Ohio State officials are still trying to figure out how much it will cost to repair several buildings that were severely damaged when a tornado ripped through the Wooster campus Thursday.

“We’re just now assessing the damage and we just don’t really know at this point as to how much and how long it’s going to take,” said Bobby Moser, dean of the College of Food, Agriculture and Environmental Sciences.

“In some areas, it is going to be expensive in terms of cost and time,” Moser said.

He said the agricultural engineering building, the farm operations facility and the main administration building received the worst damage.

The campus’ original farm house, which is more than 100 years old, and the campus police station, will also require significant work, Moser said.

Seven of the university’s greenhouses were “basically destroyed,” he said, and the 102-year-old arboretum will require extensive repairs.

“About a third of the arboretum is very heavily damaged because of the loss of large trees,” said Ken Cochran, program director for the Secrest Arboretum.

The storm damaged the newest section of the arboretum, which housed themed gardens. A new garden room was leveled to the foundation, Cochran said.

Neither Cochran nor Moser was in the area when the storm hit.

Research scientist Robert Hansen, however, was working late in his office at the agriculture engineering building when the tornado struck.

After hearing the sirens, “it didn’t register with me that it was a tornado,” he said. But then, “I felt the velocity of the wind magnify immensely.”

The wind was so strong it prevented him from opening the door to go downstairs, he said.

Though it rendered significant damage, the storm did not last long.

“Within seconds — I’m saying 30 seconds at the most — that’s gone,” Hansen said. “The storm has come and gone.”

Because he works in one of the most severely damaged buildings, Hansen has not been able to return to his office.

The tornado’s path of destruction was narrow, but the debris required Hansen and his colleagues to take an alternate route off of the campus, he said.

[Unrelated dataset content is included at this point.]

With optPBE-vdW, we obtain for a neutral Mo-on-Ni antisite (next to 12 Ni) in MoNi7 (Fm-3m) (32-atom cell, Ni-rich) (remark: doubtful: it includes the strain energy of another functional's geometry) an energy of formation of -0.67 eV. Calculations on a neutral Sn-on-Pd antisite in PdSnS4 (C2/m) (36-atom cell, from the pure elements) with SevenNet-l3i5+D3(BJ) (machine-learned potential) yield an energy of formation of -0.62 eV. Calculations on the neutral In vacancy in BiInMg (F-43m) (24-atom cell, from the pure elements) with GGA-PBEsol (remark: doubtful) yield an energy of formation of 0.37 eV. Calculations on a neutral Ga self-interstitial in Ga12TiY3 (P4/mmm) (32-atom cell, from the pure elements) with HSE (remark: doubtful: it includes the strain energy of another functional's geometry) yield an energy of formation of 0.67 eV. Calculations on the neutral Te vacancy (site 2 of 4) in Sb6S2Te7 (P-1) (30-atom cell, from the pure elements) with vdW-DF-cx (remark: doubtful: it includes the strain energy of another functional's geometry) yield an energy of formation of 1.48 eV. Calculations on a neutral Sr-on-Ti antisite in Pd3TiSr2As4 (P-4m2) (40-atom cell, from the pure elements) with vdW-DF3-opt2 (remark: doubtful: it includes the strain energy of another functional's geometry) yield an energy of formation of 0.14 eV. Calculations on the neutral As vacancy (site 4 of 4) in Ga7P3As4 (Imm2) (28-atom cell, from the pure elements) with PET-MAD-S 1.6 (machine-learned potential) yield an energy of formation of 3.34 eV. With GGA-PBEsol, we obtain for a neutral C-on-As antisite in Ti4C2AsP (P-6m2) (32-atom cell, from the pure elements) an energy of formation of 3.20 eV. With HSE, we obtain for the neutral N vacancy (next to 4 Al and 2 Sc) in Al2InSc3N6 (P2/m) (24-atom cell, from the pure elements) (remark: doubtful: it includes the strain energy of another functional's geometry) an energy of formation of 3.92 eV. Calculations on the neutral Ca vacancy in Ir2Ti2Ca (I4/mmm) (25-atom cell, from the pure elements) with r2SCAN+SOC (remark: doubtful: it includes the strain energy of another functional's geometry) yield an energy of formation of 3.53 eV. Calculations on the neutral H interstitial in Ir4YGe6 (I-42m) (33-atom cell, from the pure elements) with HSE (remark: doubtful: it includes the strain energy of another functional's geometry) yield an energy of formation of 0.90 eV. With GGA-PBEsol, we obtain for the neutral Zn vacancy in ZnNi2IrSc4 (R-3m) (32-atom cell, from the pure elements) an energy of formation of 0.97 eV. Calculations on the neutral Ga vacancy (site 2 of 3) in Ga4AuPd3La2 (P-4m2) (30-atom cell, from the pure elements) with PET-OMat-S (machine-learned potential) yield an energy of formation of 1.36 eV. With HSE, we obtain for a neutral Ru-on-Al antisite (8-fold site) in Al3Fe2Ru (P4/mmm) (24-atom cell, from the pure elements) (remark: doubtful: it includes the strain energy of another functional's geometry) an energy of formation of 0.01 eV. Calculations on a neutral Mg-on-Sr antisite in Mg5Sr (P6/mmm) (72-atom cell, Mg-rich) with GGA-PBEsol yield an energy of formation of 0.90 eV. With GGA-PBEsol, we obtain for a neutral Bi-on-As antisite in Y3As2Bi (P-3m1) (24-atom cell, from the pure elements) an energy of formation of 1.60 eV. Calculations on the neutral Hf vacancy (site 2 of 3) in TiHf5N6 (P2/m) (24-atom cell, from the pure elements) with PET-MAD-S 1.6 (machine-learned potential) yield an energy of formation of 1.68 eV. Calculations on a neutral S-on-Hf antisite in HfAgYS4 (Imma) (28-atom cell, from the pure elements) with LDA (remark: doubtful: it includes the strain energy of another functional's geometry) yield an energy of formation of 6.68 eV. Calculations on the neutral Ba vacancy (14-fold site) in Al5GaSrBa4 (P-6m2) (33-atom cell, from the pure elements) with GGA-PBEsol yield an energy of formation of 1.75 eV. With rev-vdW-DF2, we obtain for the neutral H interstitial in Nb5Ge2Sb (I4/mcm) (32-atom cell, from the pure elements) (remark: doubtful: it includes the strain energy of another functional's geometry) an energy of formation of -0.46 eV. With PET-OMat-S (machine-learned potential), we obtain for the neutral Hf vacancy in NbHf2Te2 (I4/mmm) (25-atom cell, from the pure elements) (remark: doubtful: it includes the strain energy of another functional's geometry) an energy of formation of 3.18 eV. With r²SCAN, we obtain for a neutral Ti-on-Au antisite (site 2 of 5) in Au9Ti (C2/m) (30-atom cell, Au-rich) an energy of formation of 0.01 eV. Calculations on a neutral Ga-on-Al antisite (site 3 of 3) in In3Ga2Al3P8 (Pm) (32-atom cell, from the pure elements) with BEEF-vdW (remark: doubtful: it includes the strain energy of another functional's geometry) yield an energy of formation of 0.45 eV. With r2SCAN+rVV10, we obtain for the neutral S vacancy (site 4 of 4) in VMo2WS8 (P-6m2) (36-atom cell, from the pure elements) an energy of formation of 1.71 eV.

“There was a lot of debris everywhere including bricks, concrete blocks and of course, lots of glass,” Hansen said. “I was just amazed at what (the storm) did.”

Cochran found a piece from the research services building lobby eight-tenths of a mile from the building.

It has not been determined when repairs will begin.

“We’re not there yet, but we hope it will start as soon as possible,” Moser said. “We are doing some temporary things now.”

Temporary fixes include boarding windows and erecting temporary roofs over certain buildings, he said.

The neighboring Agricultural Technical Institute, OSU’s two-year undergraduate campus for the College of Food, Agricultural and Environmental Sciences, received no damage, but had to delay student move-in because of power outages.

Because there were no serious injuries, the most serious loss might have been to graduate research.

“That, I think, is the tragedy,” Hansen said, “once we figured out no one was hurt.”